An innovative window heat recovery (WHR) system with heat pipe technology: Analytical, CFD, experimental analysis and building retrofit performance

This paper addresses the numerical and experimental performance analysis of a windows heat recovery system made of heat pipes. For modelling, the heat pipe is considered as a pseudo solid material with high value of effective thermal conductivity. An experimental investigation using a window heat recovery prototype was carried out to predict the value of effective thermal conductivity of the heat pipes and to validate the numerical model. After validation, a parametric analysis was conducted to investigate the performance of the recovery system for different working conditions (mass flow rate and temperature difference between exhausted and supplied air). Based on the performance obtained in the parametric analysis, energy performance in building and the impact on velocity and pressure distributions are also evaluated with the support of CFD analysis. It is found that the effectiveness of window heat recovery made of heat pipes depends on ventilation rate and temperature difference between exhausted and supplied air. Increasing ventilation rates and temperature differences decrease the effectiveness. For ventilation rate between 10–60 m 3/h and temperature difference 10–30 °C, effectiveness between 65%–95% and pressure drop 4–80 Pa are obtained.
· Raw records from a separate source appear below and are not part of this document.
Calculated properties

hexagonal tungsten rhenium selenide WReSe4 (space group P-6m2, no. 187) | PBE+D3(BJ) | average volume per atom 20 A^3/atom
DFT results

transition-state theory on ωB97M-V//r2SCAN+rVV10 predicts that SiH3Cl adsorbed on dried amorphous SiO2, with strained, exposed Si and 1.4 free OH per nm² (1.45 nm² cell, gas at 10 Pa) (remark: not checked against measurements; one patch of a glass that a learned potential made; the slab has a lower form) has a log10 θ_eq of the intact molecule at 250 °C, neglecting reactions of -7.2.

Calculated properties

Formula	Space group	Case	Theory	Mean outward shift of the defect site's first shell of neighbours [Å]	Largest shift of a host atom [Å]
GeSi	Cm, No. 8	neutral germanium vacancy (next to 2 Ge and 2 Si), 30-atom host supercell	PBEsol	-0.347	0.506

crystal & space group & system & functional & remark & result \\
\hline
LiNbO3-type MgO3Si & - & (11-20) face, 9.7 Å film & PBE+D3(BJ) & doubtful: it includes the strain energy of another functional's geometry & surface energy σ 1.67 J m-2 \\
CuInGe2O6 & R3 & - & MACE-MPA-0 (machine-learned potential) & - & bulk modulus 134 GPa \\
Calculated properties

Q: What does r²SCAN, with a whole hole give for Cu3Mo2O9 [P-1]?
A: The absorption cross-section at the first O K-edge peak with a full core hole is 1.032 Mb, the position of the first O K-edge XANES peak (full core hole) is 530.81 eV, the first-inflection energy of the oxygen K absorption edge with a full 1s core hole is 530.3 eV and the energy of the strongest O K-edge peak (full core hole) is 532.6 eV.

Q: What does r²SCAN, with a whole hole give for NaFeO2 [I-42d]?
A: The absorption cross-section at the first O K-edge peak with a full core hole is 0.618 Mb, the position of the first O K-edge XANES peak (full core hole) is 531.9 eV, the first-inflection energy of the oxygen K absorption edge with a full 1s core hole is 530.1 eV and the energy of the strongest O K-edge peak (full core hole) is 535.4 eV.

Q: What does r²SCAN, with a whole hole give for Cu2PO4F [C2/c]?
A: The absorption cross-section at the first O K-edge peak with a full core hole is 0.211 Mb, the position of the first O K-edge XANES peak (full core hole) is 530.69 eV, the first-inflection energy of the oxygen K absorption edge with a full 1s core hole is 530.2 eV and the energy of the strongest O K-edge peak (full core hole) is 537.2 eV.

Q: What does r²SCAN, with a whole hole give for MnCuO3F [C2/m]?
A: The absorption cross-section at the first O K-edge peak with a full core hole is 0.971 Mb.

Task: estimate the r²SCAN, with a whole hole result for double perovskite CuSr2TeO6.
Answer: absorption cross-section at the first O K-edge peak with a full core hole 0.246 Mb, position of the first O K-edge XANES peak (full core hole) 529.6 eV, first-inflection energy of the oxygen K absorption edge with a full 1s core hole 529.1 eV and energy of the strongest O K-edge peak (full core hole) 536.8 eV

Task: estimate the r²SCAN, with a whole hole result for CuY2O4 [Cmce].
Answer: absorption cross-section at the first O K-edge peak with a full core hole 0.226 Mb, position of the first O K-edge XANES peak (full core hole) 529.31 eV, first-inflection energy of the oxygen K absorption edge with a full 1s core hole 528.8 eV and energy of the strongest O K-edge peak (full core hole) 536.0 eV

Task: estimate the r²SCAN, with a whole hole result for NiNd2BaO5 [Immm].
Answer: absorption cross-section at the first O K-edge peak with a full core hole 1.187 Mb, position of the first O K-edge XANES peak (full core hole) 534.5 eV, first-inflection energy of the oxygen K absorption edge with a full 1s core hole 530.1 eV and energy of the strongest O K-edge peak (full core hole) 534.5 eV

Q: What does r²SCAN, with a whole hole give for Cu6YO8I [Fm-3m] (element: O, hole: whole)?
A: The absorption cross-section at the first O K-edge peak with a full core hole is 0.532 Mb.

Computed values

DFT (PBEsol) gives a Ga_Sn center in SnSiGe2 in Pmn2_1 (on 1 of 8 sublattice sites) a unit-cell parameter a of 4.053 angstrom, a length of lattice vector b of 8.207 angstrom, a c of 5.826 angstrom, an average of the 4 shortest interatomic distances from the doping site of 2.458 angstrom and a per-atom volume change ΔV/V_0 of -1.533 %.
DFT (PBE) gives an Au_Mn center in Cu3Au-type MnPt3 (on 1 of 8 sublattice sites) a unit-cell parameter a of 3.936 angstrom, an average of the 12 shortest interatomic distances from the doping site of 2.829 angstrom and a per-atom volume change ΔV/V_0 of 0.769 %.
r2SCAN+rVV10 gives GeSb2Te4 in R3m a unit-cell parameter a of 4.247 angstrom and a c of 42.01 angstrom.
PBE+D3(BJ) gives an I_Te center in ZrTe2 in P-3m1 (25% I-doped, under +1% (0001) epitaxial strain) a unit-cell parameter a of 3.904 angstrom, a c of 6.682 angstrom, an average of the 3 shortest interatomic distances from the doping site of 2.966 angstrom and a per-atom volume change ΔV/V_0 of 2.524 %.
r2SCAN meta-GGA gives beta-Sn3N4 in P63/m a unit-cell parameter a of 8.857 angstrom, a c of 3.439 angstrom, a mass per unit volume of 5.859 g/cm³, a mean nearest-neighbour distance of 2.032 angstrom and a shortest interatomic contact of 2.028 angstrom. When Sn3N4 (γ, spinel, Fd-3m) is measured, the density is 7.42 g/cm³.
DFT (PBE) predicts that L1₁-ordered PtCu has a unit-cell parameter a of 2.735 angstrom, a c of 12.97 angstrom, a mass per unit volume of 15.34 g/cm³, a mean nearest-neighbour distance of 2.677 angstrom and a shortest interatomic contact of 2.677 angstrom. As measured, it has a = 2.7, c = 12.9 Å (L1_1 (rhombohedral, ordered)). As measured, PtCu (rhombohedral mineral, R-3m) has a density of 15.63 g/cm³ (calculated from X-ray cell).
DFT (PBE) gives a Mo_Ta center in LiNbO3-type LiTaO3 (on 1 of 8 sublattice sites) a unit-cell parameter a of 5.186 angstrom, a c of 13.91 angstrom, an average of the 6 shortest interatomic distances from the doping site of 1.980 angstrom and a per-atom volume change ΔV/V_0 of -0.403 %.
DFT (PBEsol) predicts that Pb3CdTe4 in R-3m has a unit-cell parameter a of 4.481 angstrom and a c of 43.71 angstrom.
r2SCAN meta-GGA predicts that geikielite (MgTiO3) has a unit-cell parameter a of 5.054 angstrom and a c of 13.87 angstrom. Experimentally, MgTiO3 (R-3) has a = 5.054, c = 13.898 Å (geikielite, ilmenite type, 299 K, X-ray diffraction).
r2SCAN+D3(BJ) predicts that a Bi_S center (site 1 of 3) in TaMoS3Se in P3m1 (on 1 of 12 sublattice sites) has a unit-cell parameter a of 3.252 angstrom, a c of 12.91 angstrom, an average of the 3 shortest interatomic distances from the doping site of 3.022 angstrom and a per-atom volume change ΔV/V_0 of 2.266 %.
DFT (PBE) predicts that rocksalt HfN has a unit-cell parameter a of 4.542 angstrom, a mass per unit volume of 13.65 g/cm³, a mean nearest-neighbour distance of 2.271 angstrom and a mean interatomic distance between nitrogen and its 6 nearest neighbouring atoms of 2.271 angstrom. Experiment gives it a = 4.518 Å (fcc) and a density of 14 g/cm³.
DFT (PBEsol) gives a Cr_Cd center in CdO in Fm-3m (25% Cr-doped) a unit-cell parameter a of 4.615 angstrom, an average of the 6 shortest interatomic distances from the doping site of 2.308 angstrom and a per-atom volume change ΔV/V_0 of -4.482 %.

First-principles data

PBEsol run on BaMg2Pb3S6 (C2/m, No. 12) finished: V/N = 24.0 Å^3/atom
rev-vdW-DF2 run on RbTlCuAuI4 (C2) finished: V/N = 38.8 Å^3/atom
mBEEF run on Rb2LaScS4 (P2/m) finished: V/N = 28.0 Å^3/atom
PET-OMAD-S (machine-learned potential) run on SnSi5 (I-4m2), +3.6% uniaxial strain along [110] finished: V/N = 22.4 Å^3/atom
PBEsol run on NbTa10V (C2/m, No. 12) finished: V/N = 17.3 Å^3/atom
PBEsol run on cubic double perovskite strontium aluminum niobate finished: V/N = 11.7 Å^3/atom
r²SCAN run on AgCuLaZn3 (Amm2, No. 38) finished: V/N = 18.0 Å^3/atom
r²SCAN run on Au3BMg (Pm-3m, No. 221) finished: V/N = 16.7 Å^3/atom
MACE-MPA-0 (machine-learned potential) run on strontium hafnate (Cmcm, No. 63), +1.5% biaxial strain parallel to (010) finished: V/N = 14.2 Å^3/atom
MACE-MPA-0 (machine-learned potential) run on BaSrTa4O12 (P2/m) finished: V/N = 14.0 Å^3/atom
r²SCAN+D3(BJ) run on Li3O4Rh (Cmmm, No. 65) finished: V/N = 8.6 Å^3/atom
r²SCAN+rVV10 run on PbS4TeZn4 (R3m, No. 160) finished: V/N = 23.4 Å^3/atom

Calculated properties

Q: What does HSE06 on r2SCAN geometries give for an O atom (bonded to 2 In, 1 Ga and 1 Zn; 2.76 Å from the defect) at an O vacancy holding one H (charge +1; as H on metal; the missing O was bonded to 2 Ga and 1 Zn; nearest metals Ga at 1.8 Å, Zn at 2.0 Å, Ga at 2.8 Å, In at 2.9 Å and In at 3.4 Å) in a-InGaZnO4 (remark: such values missed their lab check; a learned potential made the glass; includes a lasting rearrangement of the glass; the sign means little, as η is near 1)?
A: The ¹⁷O quadrupole coupling constant (C_Q) is -3.17 MHz.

First-principles data

[hybrid DFT (HSE06)] Cu2HgSiS2Se2 (Fmm2), (110) surface, 13.9 Å film: calculated lowest direct bandgap = 0.829 eV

| formula | system | functional | remark | result |
|---|---|---|---|---|
| 1.56 at.% Te-substituted Ge (Fd-3m, impurity density 6.8×10²⁰ cm⁻³) | periodic array of neutral dopants, at the undoped r2SCAN lattice, no spin-orbit coupling, conduction band edge taken at L | TASK on r²SCAN geometries | the same calculation in HSE06 missed its lab check | optical band gap widening of the undoped host with the same number of electrons in the rigid-band model 0.694 eV; electron optical mass (pristine host, rigid-band model, same carrier concentration) 0.194 m_e; unscreened plasma frequency ħω_p (rigid-band model of the undoped host, same electron density) 3.11 eV |
| CH2CHCH2(ads) on Ir(111) | 1.03 nm² cell | rev-vdW-DF2 | lies above a mixture of thinner and denser layers in rev-vdW-DF2 | average formation energy per adsorbed species at 5.8 per square nanometre, relative to CH4 and H2 in the gas phase 2.71 eV |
L10 FeNi (space group P4/mmm), started as Cmmm / DFT (PBEsol) / heat of formation: -0.05 eV/atom
trigonal CaH12O6I2 (space group P321) / DFT (PBEsol) / heat of formation: -1.23 eV/atom
rhombohedral InGaPBi (space group R3m) / DFT (PBE) / heat of formation: -0.10 eV/atom
ReMoS4, isolated sheet / PET-OMat-S (machine-learned potential) / heat of formation: -0.65 eV/atom
LuNbO4 (space group P-4m2) / DFT (LDA) (remark: doubtful: it includes the strain energy of another functional's geometry) / heat of formation: -3.39 eV/atom
monoclinic Sn3In2Au3 (space group Pm) / DFT (PBE) / heat of formation: -0.10 eV/atom
Sr2ZrNbO6 (space group P4/mmm) / DFT (PBEsol) / heat of formation: -3.15 eV/atom
trigonal Ti3Sr2BaO9 (space group P-3m1) / AM05 / heat of formation: -3.37 eV/atom
rhombohedral Ag3AsS3 (space group R3c) / PET-OMat-S (machine-learned potential) / heat of formation: -0.11 eV/atom; vs experiment: formation enthalpy -111 kJ/mol, or -0.165 eV per atom (by high-temperature calorimetry)
β-Sn3N4 / DFT (PBE) / heat of formation: 0.35 eV/atom
Cd3GaC (space group Pm-3m) / DFT (PBE) / heat of formation: 0.73 eV/atom
β-FePO4 / DFT (r2SCAN) (remark: not the ground state) / heat of formation: -2.12 eV/atom; vs experiment: FePO4 (phase not stated): formation enthalpy -299.6 kcal/mol (298 K)
Ta3Mo2CrN6 (space group P3m1) / DFT (PBEsol) / heat of formation: -0.88 eV/atom
tetragonal ordered Sn2.5Ge1.5C (space group I-4m2) / DFT (r2SCAN) (remark: doubtful: it includes the strain energy of another functional's geometry) / heat of formation: 0.50 eV/atom
Ta2W2TiC5 (space group I4/mmm) / LAK (remark: doubtful: it includes the strain energy of another functional's geometry) / heat of formation: -0.36 eV/atom
trigonal TaWS3Se (space group P3m1) / MACE-MPA-0 (machine-learned potential) (remark: doubtful: it includes the strain energy of another functional's geometry) / heat of formation: -0.83 eV/atom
formula, space group, method, bulk modulus [GPa]
Sr2LuTaO6, Fm-3m, r²SCAN, 161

First-principles data

Na1 Tl3 (Pm-3m, cubic) by linear response in PBEsol => electron-phonon coupling λ 1.29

Lu7ScW8O32 (C2); r2SCAN+U; rigidity modulus 73 GPa; Young's modulus E 192 GPa
GdTeI (Pmmn); r2SCAN+rVV10; rigidity modulus 13 GPa; Young's modulus E 33 GPa
gold bismuth phosphide (Au4BiP10) (R3m); r²SCAN; rigidity modulus 43 GPa; Young's modulus E 111 GPa
yttrium zirconium nitride (YZr2N3) (C2/m); r²SCAN; rigidity modulus 161 GPa; Young's modulus E 391 GPa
* TiNbMoCo in Imm2, (010) surface, 4.3 Å film: HSE06 (remark: doubtful: it includes the strain energy of another functional's geometry) surface energy 2.17 J/m2
* HfNbSn in I4/mmm, (100) surface, 4.0 Å film: HSE06 (remark: doubtful: it includes the strain energy of another functional's geometry) surface energy 2.05 J/m2
* GaPtZr$_4$ in I422, (100) facet, d$_{slab}$ = 10.0 Å: PBEsol surface energy 2.06 J/m2
* PdPtTe$_4$ in C2/m, (110) facet, d$_{slab}$ = 4.0 Å: PBEsol surface energy 0.64 J/m2
* ClK$_2$N$_2$ in C2/m, (010) facet, d$_{slab}$ = 12.6 Å: PBEsol surface energy 0.23 J/m2
* Nb$_8$Rh in I4/mmm, (110) facet, d$_{slab}$ = 13.7 Å: r2SCAN surface energy 2.52 J/m2
* H$_6$HfK$_2$ in P-62m, (10-10) facet, d$_{slab}$ = 21.7 Å: HSE06 surface energy 0.40 J/m2
* Ag$_2$InMg$_2$ in P4/mbm, (100) facet, d$_{slab}$ = 11.3 Å: r2SCAN+SOC surface energy 0.88 J/m2
* Ta5Mo in Cmmm, (010) surface, 6.9 Å film: SevenNet-0 (machine-learned potential) surface energy 2.76 J/m2
* SrMgZn in P4/nmm, (100) surface, 9.0 Å film: r2SCAN+rVV10+SOC surface energy 0.77 J/m2
* Na3Sr2CaSb2Bi in Amm2, (010) surface, 20.9 Å film: r2SCAN (remark: doubtful: it includes the strain energy of another functional's geometry) surface energy 0.68 J/m2
* Mo$_7$W$_5$ in C2/m, (100) facet, d$_{slab}$ = 13.3 Å: r2SCAN+SOC (remark: doubtful: it includes the strain energy of another functional's geometry) surface energy 3.26 J/m2
* Cd$_3$S$_3$TeZn in Cm, (010) facet, d$_{slab}$ = 8.3 Å: HSE06 surface energy 0.21 J/m2
* Fe$_2$MnNi$_3$ in Amm2, (110) facet, d$_{slab}$ = 4.9 Å: PBEsol surface energy 2.70 J/m2
* BaCa$_2$Mg$_2$Sn$_2$ in R-3m, (10-11) facet, d$_{slab}$ = 13.0 Å: HISS (remark: doubtful: it includes the strain energy of another functional's geometry) surface energy 0.77 J/m2
* Y2BiTe in R-3m, (11-20) surface, 6.6 Å film: MACE-MPA-0 (machine-learned potential) surface energy 0.72 J/m2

For performance in building, the power consumption can be reduced between 3%–24% and the thermal comfort increased. •Effectiveness of window heat recovery depends on ventilation rate and temperature.•Ventilation rates have the most significant impact on effectiveness.•Higher ventilation rate and temperature difference decrease the effectiveness.•The increase of ventilation rate could enlarge the monthly heating demand.•Window heat recovery can improve the thermal comfort in building.